You should be able to take naked photos of yourself. But if you choose to store them using technology that isn’t secure and that you don’t quite understand, there’s every chance they will reach places you’d rather they didn’t.
In the case of the latest leak, in which around 100 celebrities have been targeted, it’s obvious that the women involved believed that the technology they were using was secure. Apple’s iCloud does seem secure, after all. But when the stakes are high, the hackers raise their game. In this case, their methods worked: graphic images and videos have whizzed round the internet. They aren’t exactly hard to find (and, despite all the self-righteous posturing, people will be trying – men and women alike).

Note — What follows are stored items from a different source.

{"formula": "Cr3SiTe3", "sg": "R-3m", "xc": "DFT-r2SCAN", "heat of formation [eV/atom]": 0.13}
{"formula": "PtIn2Te5", "sg": "No. 166", "xc": "r2SCAN+rVV10", "heat of formation [eV/atom]": -0.39}
{"formula": "Pb2InGaTe5", "sg": "No. 139", "xc": "r2SCAN+rVV10", "heat of formation [eV/atom]": -0.28}
{"formula": "Sr5P2O2", "sg": "No. 123", "xc": "DFT-r2SCAN", "heat of formation [eV/atom]": -1.91}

Computed values

Q: What does LAK on r2SCAN geometries give for an H atom (neighbours In at 1.75 Å (which has 3 O), In at 1.90 Å (4 O); nearest O at 2.31 and 2.71 Å) at interstitial H (charge -1; as H on metal; nearest metals In at 1.7 Å, In at 1.9 Å, In at 2.7 Å, In at 2.8 Å and In at 3.4 Å) in amorphous In-Zn oxide (In:Zn = 1:1) (remark: such values missed their lab check, which had only other elements; a learned potential made the glass; usually not the lowest form at this charge)?
A: The ²H quadrupole coupling C_Q (eQV_zz/h) is 0.077 MHz and the EFG asymmetry parameter η is 0.33.

Task: estimate the r2SCAN result for an H atom (neighbours In at 2.00 Å (which has 4 O), In at 2.01 Å (5 O), In at 2.32 Å (4 O); nearest O at 2.64 and 2.70 Å) at interstitial H (charge -1; as H on metal; nearest metals In at 2.0 Å, In at 2.0 Å, In at 2.3 Å, Zn at 3.0 Å and Zn at 3.0 Å) in amorphous phase of In-Ga-Zn-O with 4:2:3 cation stoichiometry (remark: such values missed their lab check, which had only other elements; a learned potential made the glass; usually not the lowest form at this charge; includes a lasting rearrangement of the glass).
Answer: ²H quadrupole coupling C_Q (eQV_zz/h) 0.039 MHz and EFG asymmetry parameter η 0.59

Computed values

We ran r2SCAN+rVV10 on the monoclinic LaVO4(001)/monoclinic PbTi3O7(001) interface and found that its work of separation is 1.24 J m-2, its shortest nearest-neighbour distance across the interface is 1.93 angstrom and its dipole potential step across the interface is -0.74 eV.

Computed values

- V_O near the a-Al2O3/a-InGaZnO4 interface, 0.4 Å deep in the a-Al2O3 layer measured from interface 2, bonded to 2 Al and 2 In: TASK (remark: one site in one model; shallow levels aren't counted; includes a wider rearrangement of the stack; a lower structure may be missing) stable charge state q for any EF in the a-InGaZnO4 gap 2 e
- V_O near the a-SiO2/a-InGaZnO4 interface, a-InGaZnO4 side of interface 1, d = 3.3 Å: hybrid DFT (HSE06) (remark: one site in one model; shallow levels aren't counted; includes a wider rearrangement of the stack; a lower structure may be missing) stable charge state q for any EF in the a-InGaZnO4 gap 2 e
- Ga-site Sn near the a-HfO2/a-InGaZnO4 interface, site in the amorphous InGaZnO4 film, 3.3 Å off interface 1, CN = 4 (O): DFT (r2SCAN) (remark: one site in one model; shallow levels aren't counted; includes a wider rearrangement of the stack) stable charge state q for any EF in the a-InGaZnO4 gap 1 e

| Crystal | Space group | Method | Remark | Result |
|---|---|---|---|---|
| Ta₄Ni₂₅ | I-43m | r2SCAN meta-GGA | the magnetic order is undecided | magnetization M 0.21 μ_B/atom |
| Ba₂SrO₂(O₂) | P4/nmm | r2SCAN meta-GGA | - | volumetric mass density 5.54 g/cc; energy relative to the most stable decomposition products 36 meV atom⁻¹; cohesion energy 4.96 eV/atom |
| V-phase Sc₂AlSi₂(2 1 0) surface | - | r2SCAN meta-GGA | - | work function 4.36 eV |
| RbNbTe₂ | P6₃/mmc | r2SCAN meta-GGA | - | shear modulus of elasticity 29 GPa; Young's modulus 72 GPa |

Simulation summary

r2SCAN+rVV10 predicts that sodium iron fluoride (Na2FeF4) in Cm has a heat of formation of -2.7 eV atom⁻¹. r2SCAN gives Au3Cd in I4/mmm a heat of formation of -0.2 eV atom⁻¹. r2SCAN+U predicts that sodium nickel manganese oxide (Na3Ni3MnO8) in C2/m has a heat of formation of -1.5 eV atom⁻¹. r2SCANh gives BiBa2SbO6 in R-3 a heat of formation of -2.2 eV atom⁻¹.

Rather than getting into a debate about the politics of revenge porn, it would be far more productive to address the real problem: many women are completely clueless about digital privacy and data. We are addicted to our smartphones and load them up with all sorts of sensitive information, but have no idea how they actually work. The ‘cloud’ sounds cute, cuddly and safe – a haven for your lovely memories. But ignorance of how the cloud works has done untold damage. Many of the women involved in the latest hack thought explicit images had been deleted from their phones. They weren’t aware that flaws in security left them undeleted elsewhere on the internet.
Knowledge is power – especially in cyberspace, which is full of nerds and weirdos who for many years were ostracised by society. They know how to code; they know how to hack. Some of them are making money in Silicon Valley; some of them are exacting cold revenge on society. It’s their way of getting back at the world and, in this case, at the sort of women who, if they met them in real life, would never give them a second glance.
Feminism’s next big step should be into the realms of technology. Girls must learn to protect themselves online by taking meticulous precautions against digital theft. We must beat the creeps at their own game. At the moment, our ignorance is playing into their sticky little hands.